■ SOURCE PASSAGE ■
---

Good examples include George Weah, the soccer legend from Liberia now the President of his country and Imran Khan, the cricketing star from Pakistan, now its Prime Minister.

Notable sports figures have managed, to some extent, to unify their troubled nations. In the process they have shown how powerful a force sport can be.

This salient observation has not escaped Zimbabwe’s newly elected President, Emmerson Mnangagwa.

In a bid to restore and paper over the badly damaged relations between the governing ZANU-PF party and the country’s white community both inside and outside Zimbabwe, Mnangagwa has appointed the former swimming sensation, Kirsty Coventry as Minister of Youth, Sport, Arts and Recreation.

The 35-year-old is a seven time Olympic medallist. She is the only African to break the 1:00 min barrier in the womens 100m backstroke. She also has the highest number of individual Olympic medals of all female swimmers in history.

But Coventry’s appointment is not where Mnangagwa ended. He also reached out to the flamboyant footballer, Bruce Grobbelaar, the former goalkeeper for the Zimbabwean national football team as well as British football club Liverpool whose nickname is “Jungleman”.

In an interview he described Mnangagwa’s call which started with the President saying: “Hello, Jungleman, how are you?”

By wooing Coventry and Grobbelaar, Mnangagwa is clearly hoping to achieve a number of outcomes.

The first is that he is hoping to repair the damaged relations between ZANU-PF and Zimbabwe’s white community.

---

■ PROBLEM TO WORK ON ■
Using the passage on sports figures and Zimbabwe's politics, answer these questions briefly.
1. Which sport did Imran Khan play?
2. To what ministerial post was Kirsty Coventry appointed?
3. What nickname does Bruce Grobbelaar have?

---

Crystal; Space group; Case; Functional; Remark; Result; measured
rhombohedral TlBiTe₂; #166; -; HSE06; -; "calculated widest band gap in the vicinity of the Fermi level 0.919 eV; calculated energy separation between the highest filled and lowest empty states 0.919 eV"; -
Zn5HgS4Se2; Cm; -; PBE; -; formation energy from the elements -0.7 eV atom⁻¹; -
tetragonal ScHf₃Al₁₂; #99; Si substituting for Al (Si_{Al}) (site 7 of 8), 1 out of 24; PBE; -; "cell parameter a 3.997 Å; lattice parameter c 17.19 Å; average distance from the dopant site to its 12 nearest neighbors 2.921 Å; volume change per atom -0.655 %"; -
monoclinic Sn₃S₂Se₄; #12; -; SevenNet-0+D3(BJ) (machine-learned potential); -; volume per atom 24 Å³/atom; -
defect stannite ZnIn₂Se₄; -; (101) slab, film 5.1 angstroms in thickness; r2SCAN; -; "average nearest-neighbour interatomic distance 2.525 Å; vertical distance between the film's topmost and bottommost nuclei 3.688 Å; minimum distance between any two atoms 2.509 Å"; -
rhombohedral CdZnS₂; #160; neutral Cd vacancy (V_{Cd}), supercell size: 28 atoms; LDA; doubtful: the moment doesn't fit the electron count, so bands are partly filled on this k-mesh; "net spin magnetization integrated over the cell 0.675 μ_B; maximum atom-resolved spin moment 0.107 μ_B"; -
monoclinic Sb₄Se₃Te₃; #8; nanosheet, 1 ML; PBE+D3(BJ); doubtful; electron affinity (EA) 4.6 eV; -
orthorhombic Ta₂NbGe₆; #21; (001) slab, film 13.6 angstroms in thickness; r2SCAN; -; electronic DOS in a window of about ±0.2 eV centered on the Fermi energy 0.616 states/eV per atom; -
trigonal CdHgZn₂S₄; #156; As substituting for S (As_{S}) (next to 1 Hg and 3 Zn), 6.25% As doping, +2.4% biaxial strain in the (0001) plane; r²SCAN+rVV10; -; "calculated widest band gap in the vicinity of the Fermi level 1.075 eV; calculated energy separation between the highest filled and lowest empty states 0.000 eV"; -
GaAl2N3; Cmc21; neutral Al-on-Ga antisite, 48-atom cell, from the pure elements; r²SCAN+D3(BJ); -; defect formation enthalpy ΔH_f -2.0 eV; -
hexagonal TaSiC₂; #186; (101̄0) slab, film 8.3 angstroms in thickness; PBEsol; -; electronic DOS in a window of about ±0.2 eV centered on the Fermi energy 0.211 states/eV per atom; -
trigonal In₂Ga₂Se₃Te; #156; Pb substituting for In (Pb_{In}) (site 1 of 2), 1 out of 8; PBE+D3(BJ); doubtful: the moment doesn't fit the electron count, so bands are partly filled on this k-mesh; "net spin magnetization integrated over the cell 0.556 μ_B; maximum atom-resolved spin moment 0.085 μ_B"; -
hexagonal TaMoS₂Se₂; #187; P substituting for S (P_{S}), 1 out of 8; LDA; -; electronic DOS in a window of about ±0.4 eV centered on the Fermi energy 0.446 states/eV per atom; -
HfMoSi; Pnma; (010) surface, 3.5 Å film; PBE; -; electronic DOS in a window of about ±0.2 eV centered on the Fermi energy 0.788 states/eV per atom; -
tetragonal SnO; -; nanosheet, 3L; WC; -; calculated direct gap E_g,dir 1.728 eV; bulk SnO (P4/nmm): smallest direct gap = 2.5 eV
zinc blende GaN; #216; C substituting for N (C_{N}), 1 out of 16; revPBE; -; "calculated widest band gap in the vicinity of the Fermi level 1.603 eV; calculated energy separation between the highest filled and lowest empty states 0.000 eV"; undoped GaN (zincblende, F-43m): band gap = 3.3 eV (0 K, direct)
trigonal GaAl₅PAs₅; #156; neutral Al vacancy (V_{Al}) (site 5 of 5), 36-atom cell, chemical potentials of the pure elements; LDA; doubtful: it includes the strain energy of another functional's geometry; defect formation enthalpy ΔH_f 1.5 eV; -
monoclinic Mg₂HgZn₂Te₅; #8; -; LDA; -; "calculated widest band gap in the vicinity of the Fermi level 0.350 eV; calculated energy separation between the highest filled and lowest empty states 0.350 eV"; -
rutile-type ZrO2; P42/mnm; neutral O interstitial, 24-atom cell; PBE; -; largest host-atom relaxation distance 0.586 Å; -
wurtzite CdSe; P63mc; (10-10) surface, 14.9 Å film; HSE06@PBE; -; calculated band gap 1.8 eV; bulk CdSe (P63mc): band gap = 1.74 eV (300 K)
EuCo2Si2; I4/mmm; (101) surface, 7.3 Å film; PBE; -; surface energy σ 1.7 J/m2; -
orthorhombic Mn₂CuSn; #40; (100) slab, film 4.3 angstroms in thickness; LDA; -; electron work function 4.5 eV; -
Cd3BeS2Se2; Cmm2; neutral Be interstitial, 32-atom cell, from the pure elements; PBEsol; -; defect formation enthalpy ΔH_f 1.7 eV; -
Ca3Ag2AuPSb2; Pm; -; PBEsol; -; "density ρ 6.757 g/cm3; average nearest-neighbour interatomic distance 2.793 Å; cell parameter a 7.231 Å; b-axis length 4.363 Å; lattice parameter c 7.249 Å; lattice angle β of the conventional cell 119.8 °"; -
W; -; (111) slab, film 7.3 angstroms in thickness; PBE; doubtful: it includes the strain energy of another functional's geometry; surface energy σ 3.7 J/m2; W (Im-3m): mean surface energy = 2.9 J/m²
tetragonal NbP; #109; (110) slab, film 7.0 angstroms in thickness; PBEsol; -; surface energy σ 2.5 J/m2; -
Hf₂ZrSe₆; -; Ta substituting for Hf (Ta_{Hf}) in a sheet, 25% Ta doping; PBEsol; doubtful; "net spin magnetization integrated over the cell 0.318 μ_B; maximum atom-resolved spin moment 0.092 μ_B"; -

---

■ SOLUTION BELOW ■
1. Cricket.
2. Minister of Youth, Sport, Arts and Recreation.
3. "Jungleman".